Quinn developed his own peer intervention training while consulting with the New Orleans Police Department, according to documents he provided. In 2013, he met with Harteau and offered his training to the department for free. She expressed excitement at the offer, he wrote in 2016, but “that was the last I heard from her.”
Minneapolis Police did not respond to requests for comment.
Harteau provided a written statement that did not address Quinn or peer intervention, but said she consulted “national experts” during her tenure, including the U.S. Department of Justice.
“Multiple initiatives were derived from these reviews, which included the addition of body cameras and every member of the department receiving implicit bias and procedural justice training,” the statement says. According to a document Harteau provided, the principal behind procedural justice is to “help police explain why they are doing what they are doing.”
Her statement also pointed out that the MPD was the first department in the country to include a duty to intervene in its use of force policy. “As a result of our progress, we were one of only five cities to be selected into the National Initiative for Building Community Trust & Justice,” she wrote.
None of that prevented Floyd’s killing. Paul Noel, a deputy police chief in New Orleans, thinks Quinn’s training could have made a difference.
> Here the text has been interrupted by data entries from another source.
With PBEsol, we obtain for monoclinic ordered NiSi$_{0.25}$Ge$_{0.75}$ (space group Pm) a density of electronic states g(E) within roughly 0.2 eV on either side of the Fermi level of 0.268 states/eV per atom.
With PBEsol+U, we obtain for rhombohedral manganese(II) sulfide (space group R$\bar{3}$m) a max. atomic spin moment m$_s$ of 4.431 μB. When MnS (α, Fm-3m) is measured, the ordered moment is 5 μB (for Mn, low temperature, neutron diffraction).
Calculations on trigonal LAO (space group P3m1) with PBEsol yield a density of 5.436 g/cm³, a mean nearest-neighbor separation of 2.046 angstrom, an a-axis lattice constant of 3.531 angstrom, a c lattice constant of 6.052 angstrom and an average of the 4 shortest interatomic distances from the Al site of 1.974 angstrom. Experiment gives LaAlO3 (perovskite, R-3c) a density of 6.532 g/cm³ (from unit-cell volume).
Calculations on a sheet of C (+1.6% biaxial strain in its plane) with PBEsol (remark: doubtful) yield an E$_{vac}$ − E$_F$ of 4.45 eV.
With PBEsol, we obtain for hexagonal Co9 Mo1 (space group P$\bar{6}$m2) ((0001) in-plane biaxial strain of -1.6%) a density of electronic states g(E) within roughly 0.2 eV on either side of the Fermi level of 0.932 states/eV per atom, a spin polarisation in the vicinity of the Fermi level of -42.00 %, a max. atomic spin moment m$_s$ of 1.626 μB, an E$_{strained}$ − E$_{unstrained}$ of 8.432 meV atom⁻¹ and a direction-averaged in-plane stress σ$_{ip}$ (positive for tension) of -8.135 GPa.
With PBE, we obtain for orthorhombic Ag1 Mo1 (space group Cmmm) (+2% strain applied along the [001] axis) a mean atomic volume of 16.6 A^3/atom.
With r2SCAN, we obtain for cubic Bi1 Hg1 Li2 (space group F$\bar{4}$3m) (at the lattice parameters of Li$_2$AuBi) a mean nearest-neighbor separation of 2.919 angstrom and an average of the 8 shortest interatomic distances from the Hg site of 2.919 angstrom.
Calculations on orthorhombic Ba1 O6 Pb1 Zr2 (space group Pmm2) with PBEsol yield a shear modulus (VRH average) of 72.08 GPa, a VRH Young's modulus of 185.4 GPa, a Poisson's ratio (Hill) of 0.286, a polycrystalline longitudinal sound velocity of 5.830 km/s and a polycrystalline shear wave velocity of 3.191 km/s.
With PET-OMAD-S (machine-learned potential), we obtain for CuPt-ordered In$_{0.5}$Ga$_{0.5}$P ((0001) in-plane biaxial strain of -2%) an E$_{strained}$ − E$_{unstrained}$ of 8.294 meV atom⁻¹ and a direction-averaged in-plane stress σ$_{ip}$ (positive for tension) of -3.015 GPa.
Calculations on zinc-blende InP (space group F-43m) (-1.2% biaxial strain in the (001) plane) with r2SCAN0 yield a calculated E$_{gap}$ of 2.41 eV. In the lab, unstrained InP (F-43m) shows a band gap of 1.34 eV (298 K).
Calculations on Sc4AlN5 (space group C2/m) with PBE (remark: doubtful: the gap is so narrow that the bands may be inverted) yield a harmonic average of the effective mass of holes over crystal directions of 0.387 m0.
Calculations on a sheet of GaN with PBEsol yield a CBM effective mass of 0.24 m0.
Calculations on orthorhombic ordered Na$_{0.5}$Li$_{0.5}$MnS$_2$ (space group Pmm2) ((001) in-plane biaxial strain of +0.5%) with vdW-DF2 (remark: not the ground state) yield a total magnetic moment per atom of 0.99 Bohr magnetons per atom.
Calculations on trigonal ordered CuIn$_{0.5}$Ga$_{0.5}$O$_2$ (space group P$\bar{3}$m1) with PBEsol yield a mean atomic volume of 12.3 A^3/atom.
With r2SCAN, we obtain for tetragonal C1 N2 Nb2 V1 (space group I4mm) a total magnetic moment per atom of 0.31 Bohr magnetons per atom.
Calculations on L12 lanthanum tristannide (space group Pm$\bar{3}$m) with TPSS (remark: without LO-TO splitting) yield a highest Γ-point phonon frequency of 147 cm^-1.
Calculations on monoclinic O4 Ti1 V1 (space group Pc) ((010) in-plane biaxial strain of -1.5%) with PBEsol yield a density of electronic states g(E) within roughly 0.4 eV on either side of the Fermi level of 0.403 states/eV per atom, a max. atomic spin moment m$_s$ of 0.900 μB, an E$_{strained}$ − E$_{unstrained}$ of 3.848 meV atom⁻¹ and a direction-averaged in-plane stress σ$_{ip}$ (positive for tension) of -3.755 GPa.
With PET-OMat-S (machine-learned potential), we obtain for C40 vanadium disilicide an elastic stiffness coefficient c$_{44}$ of 120.7 GPa. Experimentally, it has a C44 of 135.7 GPa (experimental value quoted from Chu et al. 1996).
With r2SCAN, we obtain for NbTi2W3N6 (space group P3m1) (at 10 GPa) a volumetric change of -2.698 %.
Calculations on monoclinic Ge1 N4 Si2 (space group Pm) ((001) in-plane biaxial strain of +1%) with HSE06@PBE yield a calculated E$_{gap}$ of 4.82 eV.
With r2SCAN, we obtain for orthorhombic ordered GaP$_{0.25}$As$_{0.5}$Sb$_{0.25}$ (space group Pmm2) (remark: doubtful: it includes the strain energy of another functional's geometry) a heat of formation of -0.38 eV/atom.
With PBEsol, we obtain for trigonal Cu2 H6 Li1 (space group P321) (at the lattice parameters of LiAg$_2$H$_6$) a calculated E$_{gap}$ of 0.00 eV.
With EAM (force field), we obtain for Au3Cu (space group Pm-3m) a mean atomic volume of 15.7 A^3/atom. As measured, it has a volume of 15.76 Å³/atom (diffraction).
With PET-OMat-S (machine-learned potential), we obtain for KSbN2O8 (space group R-3) an elastic stiffness coefficient c$_{44}$ of 30.07 GPa, a Poisson's ratio (Hill) of 0.195, a polycrystalline longitudinal sound velocity of 4.884 km/s, a polycrystalline shear wave velocity of 3.008 km/s and a Debye temperature derived from elastic moduli of 427.8 K.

Simulation summary

Ga2CrAlO6 [R3] was studied in DFT (PBEsol) (remark: doubtful), where its hole mass (harmonic mean over directions) equals 4.108 m_e.

Cu3VSTe3 [R3m] was studied in SCAN, where its hole mass (harmonic mean over directions) equals 0.355 m_e.

SrSiAs$_2$O$_8$ [C2/m] was studied in DFT (PBEsol) (remark: doubtful), where its hole mass (harmonic mean over directions) equals 1.971 m_e.

Within r2SCAN+D3(BJ), Ga$_3$SeS$_2$ [Cm] is found to have a hole mass (harmonic mean over directions) of 0.419 m_e.

HgCd$_4$S$_5$ [Imm2] was studied in TASK, where its hole mass (harmonic mean over directions) equals 0.456 m_e.

Within DFT (PBEsol), Cd2SnSe4 [I-4] is found to have a hole mass (harmonic mean over directions) of 0.197 m_e.

Within DFT (PBEsol), Zn$_2$Hg$_3$S$_5$ [Cm] (remark: doubtful: the gap is so narrow that the bands may be inverted) is found to have a hole mass (harmonic mean over directions) of 0.107 m_e.

Within MS1, TaInO$_3$ [C2/m] (remark: doubtful) is found to have a hole mass (harmonic mean over directions) of 1.636 m_e.

A 2D sheet of Ga$_3$InTe$_2$Se$_2$ [Cm] (1L) was studied in rev-vdW-DF2, where its hole mass (harmonic mean over directions) equals 0.205 m_e.

AlPSiS [P3m1] was studied in rVV10, where its hole mass (harmonic mean over directions) equals 0.466 m_e, its shear modulus (Hill average) equals 21.82 GPa, its Young's modulus (Hill average) equals 54.91 GPa, its elastic constant C11 equals 135.6 GPa and its elastic constant C12 equals 30.47 GPa.

Within DFT (PBEsol), Sr$_4$TeS$_3$ [Pm-3m] is found to have a hole mass (harmonic mean over directions) of 0.402 m_e, a shear modulus (Hill average) of 29.95 GPa, a Young's modulus (Hill average) of 74.01 GPa, a highest zone-centre vibration of the computed cell of 194.6 cm⁻¹, an energy of mixing from SrTe and SrS in the Fm-3m structure of 84.31 meV/atom and a Poisson's ratio (Hill average) of 0.235.

TiZr$_2$S$_6$ [C2/m] was studied in r2SCAN meta-GGA, where its hole mass (harmonic mean over directions) equals 0.344 m_e.

Within SCAN, CdPb$_3$SSe$_3$ [Imm2] is found to have a hole mass (harmonic mean over directions) of 0.231 m_e.

ZnLi$_2$GeO$_4$ [Pmn2$_1$] was studied in r2SCAN+rVV10, where its hole mass (harmonic mean over directions) equals 1.373 m_e.

Cu2SnCl6 [R3] was studied in rVV10, where its hole mass (harmonic mean over directions) equals 3.232 m_e, its shear modulus (Hill average) equals 8.48 GPa, its Young's modulus (Hill average) equals 22.40 GPa, its elastic constant C11 equals 43.70 GPa and its elastic constant C12 equals 20.40 GPa.

SnTiZr$_2$O$_8$ [C222] was studied in v2-sregTM (remark: doubtful), where its hole mass (harmonic mean over directions) equals 6.161 m_e.

Within DFT-LDA, a 2D sheet of Mo$_5$S$_3$Se$_7$ [Cm] (1L) is found to have a hole mass (harmonic mean over directions) of 0.603 m_e.

Within vdW-DF-C09, MnLiNaBr$_4$ [I-4] is found to have a hole mass (harmonic mean over directions) of 2.402 m_e and a largest spin moment on one atom of 4.457 μB.

TiInCu$_3$Se$_4$ [P-43m] was studied in DFT-LDA (remark: doubtful), where its hole mass (harmonic mean over directions) equals 3.425 m_e.

Within r2SCAN meta-GGA, Sn$_2$CaTe$_3$ [Immm] is found to have a hole mass (harmonic mean over directions) of 0.126 m_e.

Ge$_4$Se$_5$O$_3$ [P1] was studied in r2SCAN meta-GGA (remark: doubtful), where its hole mass (harmonic mean over directions) equals 0.901 m_e.

MnSrF$_6$ [R-3m] was studied in r2SCAN meta-GGA, where its hole mass (harmonic mean over directions) equals 4.260 m_e and its largest spin moment on one atom equals 2.565 μB.

MgAgCl3 [P21/m] was studied in r2SCAN meta-GGA (remark: doubtful), where its hole mass (harmonic mean over directions) equals 2.093 m_e.

Pb$_2$Ca$_2$SbBiS [I4mm] was studied in r2SCAN meta-GGA, where its hole mass (harmonic mean over directions) equals 0.406 m_e.

Mg7HgS2Te6 [Pm] was studied in DFT-LDA, where its hole mass (harmonic mean over directions) equals 0.382 m_e.

Within r2SCAN+SOC, La5YC3Se3 [Cm] (remark: doubtful) is found to have a hole mass (harmonic mean over directions) of 0.936 m_e.

Within rVV10, a 2D sheet of aluminium trichloride [R-3] (4 layers) (remark: doubtful) is found to have a hole mass (harmonic mean over directions) of 2.163 m_e.

Ba$_2$SO$_5$ [C2] was studied in r2SCAN meta-GGA, where its hole mass (harmonic mean over directions) equals 2.053 m_e.

AgLi$_3$F$_4$ [Pm-3m] was studied in WC (remark: doubtful), where its hole mass (harmonic mean over directions) equals 0.992 m_e.

A sheet of SbSeCl [R-3m] (1 layer) was studied in PBEsol+D3(BJ), where its hole mass (harmonic mean over directions) equals 0.917 m_e.

YInSe3 [R3c] was studied in DFT (PBEsol), where its hole mass (harmonic mean over directions) equals 0.619 m_e, its shear modulus (Hill average) equals 15.27 GPa, its Young's modulus (Hill average) equals 42.36 GPa, its elastic constant C11 equals 91.78 GPa and its elastic constant C12 equals 60.56 GPa.

Within DFT (PBEsol), Al$_3$Co$_3$Nb$_2$TaLi$_3$ [Imm2] (remark: doubtful) is found to have a hole mass (harmonic mean over directions) of 0.386 m_e.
| Crystal | System | Method | Remark | Dissociation energy at 0 K [eV] |
|---|---|---|---|---|
| the gas-phase dissociation SnCl2(NH2) → SnCl2 + NH2 | - | CCSD(T)//ωB97X-D3(BJ) | not checked against measurements | 1.24 |
| gas-phase dissociation SiCl2(NEtMe) → SiCl2 + NEtMe | - | B2GP-PLYP-D3(BJ)//ωB97X-D3(BJ) | not checked against measurements | 2.32 |
| gas-phase dissociation RhCp(PH3) → Rh(PH3) + Cp | - | PBE0-D3(BJ)//ωB97X-D3(BJ) | not checked against measurements; a ground state's spin is unsure | 2.88 |
| cleavage of the C2H5–F bond in gas-phase C2H5F | parent molecule: fluoroethane | PBE0-D3(BJ)//ωB97X-D3(BJ) | not checked against measurements | 4.69 |
| reaction AlH3(C2H4)(g) → AlH3(g) + C2H4(g) | - | ωB97M-V//ωB97X-D3(BJ) | not checked against measurements | 0.43 |
| cleavage of the WF2(OH)–F bond in gas-phase WF3(OH) | - | PBE0-D3(BJ)//ωB97X-D3(BJ) | not checked against measurements; a ground state's spin is unsure | 5.27 |
| cleavage of the SBr2–O bond in gas-phase SOBr2 | - | PBE0-D3(BJ)//ωB97X-D3(BJ) | not checked against measurements | 4.24 |
| cleavage of the GeH(OH)2–H bond in gas-phase GeH2(OH)2 | - | CCSD(T)//ωB97X-D3(BJ) | not checked against measurements | 3.57 |
| gas-phase dissociation GaH2(OMe) → GaH(OMe) + H | - | CCSD(T)//ωB97X-D3(BJ) | not checked against measurements | 3.40 |
| gas-phase dissociation SeH(NEtMe) → SeH + NEtMe | - | r2SCAN-D4//ωB97X-D3(BJ) | not checked against measurements | 1.80 |
| the gas-phase dissociation ZrF4(py) → ZrF4 + pyridine | py: pyridine | r2SCAN-D4//ωB97X-D3(BJ) | not checked against measurements | 1.04 |
| the gas-phase dissociation CoOI → CoI + O | - | CCSD(T)//ωB97X-D3(BJ) | not checked against measurements | 4.40 |
| reaction Mo(C6H6)(CO)3(g) → Mo(C6H6)(CO)2(g) + CO(g) | - | r2SCAN-D4//ωB97X-D3(BJ) | not checked against measurements | 2.46 |
| gas-phase dissociation Ru(PMe3) → Ru + PMe3 | - | PBE0-D3(BJ)//ωB97X-D3(BJ) | not checked against measurements; an atom's spin-orbit lowering may be too small | 1.47 |
| gas-phase dissociation RuMeCl3 → RuMeCl2 + Cl | - | r2SCAN-D4//ωB97X-D3(BJ) | not checked against measurements; a ground state's spin is unsure | 2.77 |
| the gas-phase dissociation Me2S2 → CH3SS + CH3 | parent molecule: dimethyl disulfide | CCSD(T)//ωB97X-D3(BJ) | not checked against measurements | 2.46 |
| gas-phase dissociation GaEt2Cl → GaEtCl + C2H5 | - | ωB97M-V//ωB97X-D3(BJ) | not checked against measurements | 2.94 |
| Ag(CO)(g) dissociating to Ag(g) and CO(g) | - | ωB97M-V//ωB97X-D3(BJ) | not checked against measurements | 0.03 |
| cleavage of the MoCl–F bond in gas-phase MoFCl | - | r2SCAN-D4//ωB97X-D3(BJ) | not checked against measurements | 5.12 |
| the gas-phase dissociation CoCl2(OMe2) → CoCl(OMe2) + Cl | - | ωB97M-V//ωB97X-D3(BJ) | not checked against measurements | 3.79 |
| reaction P(CF3)3(g) → P(CF3)2(g) + CF3(g) | - | PBE0-D3(BJ)//ωB97X-D3(BJ) | not checked against measurements | 2.76 |
| gas-phase dissociation B(allyl)Cl2 → B(allyl)Cl + Cl | - | CCSD(T)//ωB97X-D3(BJ) | not checked against measurements | 4.60 |
| gas-phase dissociation W(NtBu)2(NMe2) → W(NtBu)2 + NMe2 | - | B2GP-PLYP-D3(BJ)//ωB97X-D3(BJ) | not checked against measurements | 4.01 |
| cleavage of the WCl4–S bond in gas-phase WSCl4 | - | r2SCAN-D4//ωB97X-D3(BJ) | not checked against measurements | 4.27 |
| the gas-phase dissociation NMe2 → NMe + CH3 | parent molecule: dimethylaminyl radical | CCSD(T)//ωB97X-D3(BJ) | not checked against measurements | 3.03 |
| gas-phase dissociation TaMeCl2 → TaMeCl + Cl | - | B2GP-PLYP-D3(BJ)//ωB97X-D3(BJ) | not checked against measurements; a ground state's spin is unsure | 5.16 |
| the gas-phase dissociation MoFCl4 → MoCl4 + F | - | B2GP-PLYP-D3(BJ)//ωB97X-D3(BJ) | not checked against measurements | 3.38 |
| the gas-phase dissociation RuCl2(NH2) → RuCl2 + NH2 | - | ωB97M-V//ωB97X-D3(BJ) | not checked against measurements | 2.18 |
| the gas-phase dissociation SnH(OMe)2 → SnH(OMe) + OCH3 | - | B2GP-PLYP-D3(BJ)//ωB97X-D3(BJ) | not checked against measurements | 1.75 |
| reaction W(PF3)3(g) → W(PF3)2(g) + PF3(g) | - | ωB97M-V//ωB97X-D3(BJ) | not checked against measurements | 2.73 |
| the gas-phase dissociation InMe(NMe3) → InMe + NMe3 | - | B2GP-PLYP-D3(BJ)//ωB97X-D3(BJ) | not checked against measurements | 0.52 |
| cleavage of the MgBr–Cl bond in gas-phase MgClBr | - | PBE0-D3(BJ)//ωB97X-D3(BJ) | not checked against measurements | 4.58 |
Computed values

When Ca<sub>3</sub>SnSe<sub>4</sub> (space group P4/mmm, No. 123) is calculated with HSE06, the calculated least direct gap is 0.65 eV. When LiTi<sub>3</sub>O<sub>6</sub> (space group Cm, No. 8) is calculated with r²SCAN, with independent particles, the film's extinction coefficient k at 248 nm is 1.34 and the film's refractive index n at 248 nm is 2.39. When the (0001) surface of AlB<sub>2</sub> (space group P6/mmm, No. 191) is calculated with r2SCAN, the surface energy is 1.04 J/m². We ran r2SCAN on Sc<sub>4</sub>CoGe<sub>8</sub> (space group Pmm2, No. 25) and found that its mean ε2 of the transitions between bands from 800 to 2500 nm is 41.5, its mean absorption of a small sphere in water from 700 to 1350 nm is 5.8 μm² per μm³ and its mean absorption of a small sphere in water from 400 to 700 nm is 12.9 μm² per μm³. We ran r2SCAN on YRu<sub>2</sub> (space group P6<sub>3</sub>/mmc, No. 194) and found that its density is 9.14 g/cm³, its energy above competing phases is -125 meV/atom, its cohesive energy is 5.88 eV/atom and its states at Fermi level is 1.03 per eV per atom. When Ba<sub>5</sub>Ag<sub>2</sub>Bi (space group I4/mcm, No. 140) is calculated with r2SCAN (remark: the magnetic order is undecided), the largest atomic moment is 0.04 μB, the magnetisation is 0.01 T and the size of the spin polarisation at Fermi level is 5 %. When Sc<sub>4</sub>BS<sub>3</sub> (space group Cmmm, No. 65) is calculated with r2SCAN, the volume is 17.2 Å³ per atom. We ran r²SCAN+rVV10 on the (103) surface of SbAsS<sub>3</sub> (space group Pnma, No. 62) and found that its surface energy is 0.24 J/m². When Lu<sub>2</sub>ZrO<sub>5</sub> (space group Cmcm, No. 63) is calculated with r2SCAN, the lattice thermal conductivity in r2SCAN at 300 K in the best direction is 13.90 W/(m K). We ran r2SCAN on the (111) surface of double perovskite NiMnSc<sub>2</sub>O<sub>6</sub> and found that its ionization potential is 5.99 eV. We ran r2SCAN on Lu2SiI2 (space group R-3m) and found that its electrons' distance to the next band at their edge is 2.80 eV, its holes' least distance to the next band, among the states near their edge is 0.00 eV, its hole mass in the lightest direction is 0.55 mₑ, its hole mass in the heaviest direction is 28.08 mₑ, its distance from the holes' edge to the other spin's is 0.00 eV and its holes' distance to the next band at their edge is 0.00 eV. When Sc<sub>2</sub>TiN<sub>2</sub> (space group Immm, No. 71) is calculated with phonons alone in PBEsol, at 300 K, the mean free path of electrons at 300 K is 5.4 nm. We ran r²SCAN+rVV10 on InSbTe3 (space group P2/m) and found that its bulk modulus is 31 GPa. When Cu<sub>2</sub>AlBS<sub>4</sub> (space group I-4, No. 82) is calculated with r²SCAN+rVV10, the density is 3.81 g/cm³, the energy above competing phases is 12 meV/atom and the cohesive energy is 4.52 eV/atom. When ZnNiO<sub>2</sub> (space group R-3m, No. 166) is calculated with r²SCAN+U, the bulk modulus is 202 GPa. When rock-salt CdS is calculated with strained cells' stresses (r²SCAN+rVV10), the longitudinal modulus, as AMSET was given it is 140 GPa. We ran r2SCAN on Pu<sub>2</sub>AlSi<sub>2</sub> (space group P4/mbm, No. 127) and found that its calculated band gap is 0.00 eV. We ran r²SCANh on HfSnO4 (space group P2/c) and found that its static permittivity is 15.5. We ran r2SCAN on MgAl<sub>2</sub>O<sub>4</sub> spinel (space group Fd-3m, No. 227) and found that its calculated band gap is 6.20 eV. We ran r²SCAN+rVV10 on the (013) surface of Sc<sub>2</sub>Si (space group Pnma, No. 62) and found that its surface energy is 1.60 J/m². When ordered Sn<sub>0.25</sub>Ge<sub>0.25</sub>Si<sub>0.5</sub> (space group I-42d, No. 122) is calculated with HSE06, the lattice thermal conductivity in its best direction at 300 K by the Boltzmann equation in HSE06 is 59.10 W/(m K) and the rise in the lattice thermal conductivity in HSE06 at 300 K with one isotope of each element is 28.1 %. When the (112) surface of tetragonal CaTiO<sub>3</sub> is calculated with r2SCAN, the surface energy is 1.19 J/m². We ran r²SCAN+rVV10 on the (100) surface of RhSbAs (space group P2<sub>1</sub>/c, No. 14) and found that its work function is 4.95 eV. When ZnBeTe2 (space group I-42d) is calculated with HSEsol, the net moment is 0.00 μB per atom. When L12 TiRh<sub>3</sub> is calculated with r²SCAN, from the Fermi surface, the mean plasma frequency is 6.09 eV. We ran HSE06 on Ga<sub>2</sub>SiS (space group I-42d, No. 122) and found that its calculated band gap is 2.10 eV. When orthorhombic BaSi<sub>2</sub> (space group Pnma, No. 62) is calculated with r2SCAN, the net moment is 0.00 μB per atom. We ran r2SCAN on La<sub>5</sub>Pb<sub>3</sub>P (space group P6<sub>3</sub>/mcm, No. 193) and found that its volume is 32.9 Å³ per atom. When PtAlO<sub>4</sub> (space group Cmmm, No. 65) (temperature: 300) is calculated with Boltzmann equation in r²SCAN, the mean width of the phonons, as a share of their frequency, at 300 K by the Boltzmann equation in r2SCAN is 0.54 % and the share of the lattice thermal conductivity that is tunnelling between modes at 300 K by the Boltzmann equation in r2SCAN is 0.21 %. When NpTi<sub>2</sub>O<sub>6</sub> (space group C2/m, No. 12) is calculated with HSE06 (remark: without scattering by spins), the lattice thermal conductivity along a at 300 K by the Boltzmann equation in HSE06 is 5.04 W/(m K), the lattice thermal conductivity along b at 300 K by the Boltzmann equation in HSE06 is 8.43 W/(m K), the lattice thermal conductivity along c at 300 K by the Boltzmann equation in HSE06 is 5.21 W/(m K), the mean lattice thermal conductivity with one isotope of each element at 300 K by the Boltzmann equation in HSE06 is 6.35 W/(m K) and the lattice thermal conductivity in its best direction at 300 K by the Boltzmann equation in HSE06 is 8.43 W/(m K). When CaCd2O3 (space group Immm) is calculated with r2SCAN, the energy of formation is -1.93 eV per atom. We ran r2SCAN on CuHg2InS4 (space group I-4) (temperature: 300) and found that its share of the heat-carrying phonons' scattering that is by four-phonon collisions at 300 K by the Boltzmann equation in r2SCAN is 36.6 % and its free path beyond which half of the heat is carried at 300 K by the Boltzmann equation in r2SCAN is 22.3 nm.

In 2013, Quinn was part of a group that developed the “Ethical Policing is Courageous” peer intervention program, known as EPIC, for the New Orleans Police Department.
In 2012, after decades of scandal, the NOPD entered a voluntary consent decree with the Department of Justice. Attorney Jonathan Aronie was named the administrator of the department. The consent decree mentioned peer intervention training, but, “frankly, no one paid much attention to that line at the start,” Aronie said in a telephone interview.
About a year into the decree, a diverse group of rank-and-file police officers and community activists approached him about implementing a peer intervention program.
Aronie and the department put together a working group of NOPD officers and outside experts — including Quinn. That group laid the foundation of what is now EPIC.
Noel, the NOPD deputy chief, said police work comes with high stress situations that can lead to escalation: “Everybody gets excited, everybody gets upset.” This is why it’s necessary for fellow officers to step in, he said: “We have officers who are in position to step in and say ‘Hey, I’ve got this,’ or tap the person on the shoulder and walk them away from a situation.”
The intent, he said, is to intervene long before a situation escalates to violence.
Aronie said he witnessed an incident like this. A man had been arrested and taken to a police station where he was yelling racial slurs at a sergeant, a person of color. The man spit on the sergeant from a distance. The sergeant charged the handcuffed suspect, but a junior officer caught him in a bear hug and carried him out of the room.
Noel said that when he began with the NOPD in the 1990s, it was unheard of to even suggest that a fellow officer be removed from a situation.
Citizen complaints are down and community satisfaction is up, Aronie said. How much of that is from the intervention program or from the almost 500 paragraphs of other guidance in the consent decree isn’t clear. The impact of the program is hard to quantify, but the consensus among both police critics and police officers interviewed by the Reformer is that the program has been a success.
Noel, who has seen the footage of George Floyd’s killing, said the junior officers should have intervened “up to the point of removing him [Derek Chauvin] from Mr. Floyd. That is the culture change our program brings to our agency.”